This book was valuable for me because it gave me an insight on how scientific history and archaeology works, specifically on the subject of Bronze or Iron Age and Archaic Greece. As a Greek I was taught in school to value the ancient Greek myths about the founding of cities, etc or the stories of Herodotus or Thucidides. Although all these are sources for historical research, historians are based more on hard evidence, ie. archaelogical findings. For example the Ancients Greeks held the myth of the Dorian Invasion as an explanation of the distribution of the Dorian dialect in Peloponnese as well as the Dorian supremacy on the peninsula. The archaeological findings however neither show any invasion that caused a major cultural break on pottery, architecture etc, nor burials show a massive depopulation or repopulation.
The whole book deals with a critical examination of what the ancient Greeks of the classical period thought of their past, and with an attempt to picture the situation of pre-classical Greece from the Bronze Age Collapse to the aftermath of the Persian Wars from the archaeological evidence.

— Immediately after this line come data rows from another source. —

Estimates from a network trained on simulations for possibly hypothetical materials

formula; symmetry; case; theory; formation energy E_f [eV]
CsAsO3; P21/c, monoclinic; neutral vacancy on the Cs sublattice, at the Cs-rich extreme; ML-r²SCAN; 6.01
Bi4GaS7; R-3m, rhombohedral; neutral vacancy on the S sublattice, at the S-rich extreme; ML-r2SCAN+rVV10; 0.89
RhNiSr2O6; P21/c, monoclinic; neutral vacancy on the O sublattice, at the O-rich extreme; ML-r2SCAN+U; 1.56
ZrBi2CaS6; P21/c, monoclinic; neutral vacancy on the Bi sublattice, at the Bi-rich extreme; ML-r²SCAN; 3.35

Estimates, from a fitted model

# ML-estimated band gap [electron volts]; ML-estimated polycrystalline bulk modulus [GPa]
Li2SnMnS4: 2.52 41.8
CeOSbSe$_{1.5}$S$_{0.5}$ (#129): 0.57 69
Cu$_{0.78}$In$_{0.55}$Al$_{0.45}$Se$_{2}$: 1.54 55
Pb0.24Ge0.76Se: 0.93 36.0
Fe$_{0.888}$TePb$_{0.222}$: 0.53 31.9
Ag$_{2}$EuGeSe$_{4}$ (#40): 1.82 39.8
K$_{3}$BP$_{1.7}$Te$_{0.3}$ (#15): 2.28 18.5
ClGd$_{2}$HoO$_{4}$ (#123): 4.92 97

Whenever there are not enough evidence, the author makes his own hypotheses, that sometimes differ from those of the ancients. For example, Aristotle attributed the tyrants of the city-states to class conflicts. The author, however believes that this is a reflection of Aristotle's age, and that the rise of the tyrants was caused by conflicts within the elite class in the city states. The power of the "demos", the people, came later at the late stages of the Archaic Age.
The book has two major problems. First, this is a textbook at the Unversity of Oxford. That means that is no way "popular science" and makes it hard to read for non-experts, ie. archaeologists or historians. Second, I have read it on an Modern Greek translation, which was quite bad, and made things worse. If one shows some patience, this book gives some insight on what is the experts' consensus on the history of archaic Greece, which I found very different of what I learned at school or of what is in related public discussions in Modern Greece.